Now I know what it is like to be in the real North. My first newspaper job was editor of the Whitehorse Star where the few summer months featured almost perpetual daylight and killer swarms of mosquitoes.
I can assure you that any warming in the Yukon would be as welcome as free beer.
I really do care about the environment. I grew so cynical about the basic cheating of environmentalists on any fact to deal with the world around us that I took several years of a new and interdisciplinary course in environmental science at U of T.
It didn't seem to bother all the the day-time Pollution Probers that took the course to get new ammunition for their attacks on society that a mature student, a daily newspaper columnist, was in their midst. But then environmentalists tend to be to the left, so a columnist and editor in what they considered the right-wing rag of the Toronto Sun was anonymous.
So much of what has passed for environmental concerns among our politicians and activists has been  crap. We have been turned into garbage pickers but too much of the time it really doesn't matter because it's all dumped into the same hole in the ground instead of being burned to produce useful energy.
But oh no, the modern incinerators, which many countries use without polluting their cities, is still hated by the socialists and the gliberals.
The same crowd welcome wind turbines - which are just old-fashioned windmills greased by huge government subsidies - and solar power, which has to be supported by enormous chunks of our taxes in order to produce enough power to even light the Legislature, or one outhouse.
Of course we should do everything reasonable and logical to reduce greenhouses gases. Yet I don't think there is much that can be done about farting cows because the left and crazies haven't yet been able to persuade most of us to become vegetarians. (I suspect if more of us did eat only greens, there would be a save-the-lettuce movement and asparagus would be ruled an endangered species.)
There is no disputing the fact that modern technology can now scrub the harmful gases and acidic particulate matter from the chimneys of incinerators or even from industries that still choose to use fossil fuels like coal, still one of the most useful bargains to produce energy.
I confess that my dream has always been to blow this place and live on a South Sea island. When I mention that dream after too much of the mother's milk of the South Seas, rum, I am asked wouldn't I miss winter.
Mary and I once were stupid enough to leave Waikiki Beach in Hawaii on Dec. 21 because Silent Night didn't sound right from loudspeakers in the palm trees.  On Dec. 26, I decided that even a few days of winter was a few days too much.  I could happily celebrate white Christmases in my nostalgia and then go snorkelling on a reef on Dec. 25 instead of pushing the car out of a ditch.

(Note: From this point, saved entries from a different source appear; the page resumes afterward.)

Relaxed structures from a DFT study of interstitial F at the C core of the basal 90° Shockley partial in SiC (P63mc)

They can include metastable forms and reference structures, such as a clean host or a free molecule. Learned potentials proposed many of the starting structures, and made any amorphous part.

The host after the guest has left (448 C and 448 Si atoms), relaxed in r2SCAN:
896
Lattice="19.5304 -20.1947 -1.4829 17.7455 20.1947 1.5496 0 0 12.3107" pbc="T T T"
C 7.012 -2.979 -0.084
Si 5.334 -2.254 -0.105
C 19.104 -17.97 -0.038
Si 20.902 -17.345 -0.038
C 20.985 -15.451 -0.013
C 15.69 -15.425 -0.017
Si 17.463 -14.802 -0.011
Si 22.777 -14.827 -0.006
C 17.5 -12.908 0.011
C 22.815 -12.921 0.021
Si 15.737 -12.276 0.013
Si 21.042 -12.286 0.019
Si 26.389 -12.314 0.045
C 10.429 -10.416 0.023
C 15.736 -10.397 0.032
C 21.052 -10.391 0.039
Si 13.963 -9.779 0.032
Si 19.273 -9.76 0.04
Si 24.62 -9.747 0.048
C 8.648 -7.952 0.005
Si 10.42 -7.357 0.037
C 31.813 -5.316 0.025
Si 6.935 -4.852 -0.033
Si 28.18 -4.575 0.035
C 33.737 -2.811 -0.01
C 28.17 -2.601 0
Si 31.968 -2.15 -0.026
C 26.4 -10.396 0.051
C 13.941 -7.9 0.051
C 19.25 -7.863 0.06
C 24.616 -7.83 0.064
C 29.973 -7.824 0.05
Si 15.696 -7.259 0.06
Si 21.022 -7.231 0.066
Si 26.399 -7.177 0.065
C 10.412 -5.508 0.062
C 15.644 -5.375 0.086
C 20.968 -5.339 0.088
C 26.384 -5.256 0.08
Si 12.139 -4.819 0.085
Si 17.392 -4.728 0.091
Si 22.737 -4.693 0.095
C 12.084 -2.934 0.133
C 17.277 -2.835 0.116
C 22.62 -2.799 0.125
Si 15.481 -2.219 0.125
Si 20.792 -2.187 0.12
Si 26.225 -2.075 0.132
C 20.576 -0.304 0.139
Si 18.769 0.323 0.13
Si 10.321 -2.407 0.157
C 15.255 -0.334 0.153
Si 13.427 0.278 0.199
Si 24.047 0.369 0.196
C 25.841 -0.22 0.3
C 9.897 -0.574 0.452
C 8.31 -0.558 1.1
C 29.622 -0.195 1.301
C 4.438 -2.876 1.446
Si 7.891 -2.391 1.441
Si 2.714 -2.214 1.448
C 2.932 -0.318 1.409
Si 4.76 0.293 1.363
Si 31.412 0.386 1.422
C 4.939 2.184 1.427
Si 6.779 2.768 1.437
Si 18.246 -17.333 1.503
C 23.658 -15.471 1.529
C 18.329 -15.441 1.524
Si 14.834 -14.777 1.526
Si 20.111 -14.812 1.529
C 14.857 -12.894 1.548
Si 13.092 -12.272 1.55
Si 7.767 -7.351 1.538
C 7.78 -5.495 1.521
C 31 -2.759 1.527
Si 34.671 -2.185 1.522
Si 29.209 -2.051 1.498
C 34.881 -0.291 1.485
Si 36.685 0.333 1.497
C 31.587 2.275 1.495
Si 33.361 2.882 1.509
Si 28.167 3.02 1.524
C 6.821 4.677 1.493
C 28.179 4.868 1.539
Si 29.949 5.451 1.537
C 12.207 9.779 1.55
Si 10.43 10.439 1.543
Si 15.777 10.407 1.55
C 15.8 12.31 1.529
C 21.1 12.283 1.533
Si 17.585 12.932 1.526
Si 22.872 12.887 1.534
Si 12.242 12.975 1.527
C 17.645 14.824 1.504
C 22.909 14.763 1.51
Si 14.1 15.485 1.501
Si 19.436 15.452 1.499
C 19.555 17.349 1.467
Si 17.812 17.996 1.467
C 20.152 -12.913 1.553
C 25.489 -12.945 1.576
Si 18.383 -12.283 1.554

All the evidence that hasn't been perverted by the Suzuki crowd shows that Canada's winter temperature may rise only a minuscule amount.  So instead of running around like beheaded snowmen, Canadians should work on how to benefit from a tiny temperature increase and start counting our benefits.
If the second-largest country in the world does manage to increase its arable land and liveable space, we truly will be a giant.  Consider just the increase in the wheat and corn we could grow to feed the great markets like China.
But that won't satisfy all those Third World countries which figure that carbon taxes and environmental guilt will help them extract enough money from successful lands like ours to make up for the fact that they have been complete failures because of corruption and stupidity. They don't want us to improve our lives if it gets a fraction warmer.
The next time you hear someone shouting alarm about global warming, ask what they are getting out of it.  Is this how they are making a very fat living? The modern Cassandra gets very well paid. Ask too why don't they talk about the net benefits to Canada where the truth north strong and free would be a lot stronger if it was a tad warmer all the time, not just between November and May.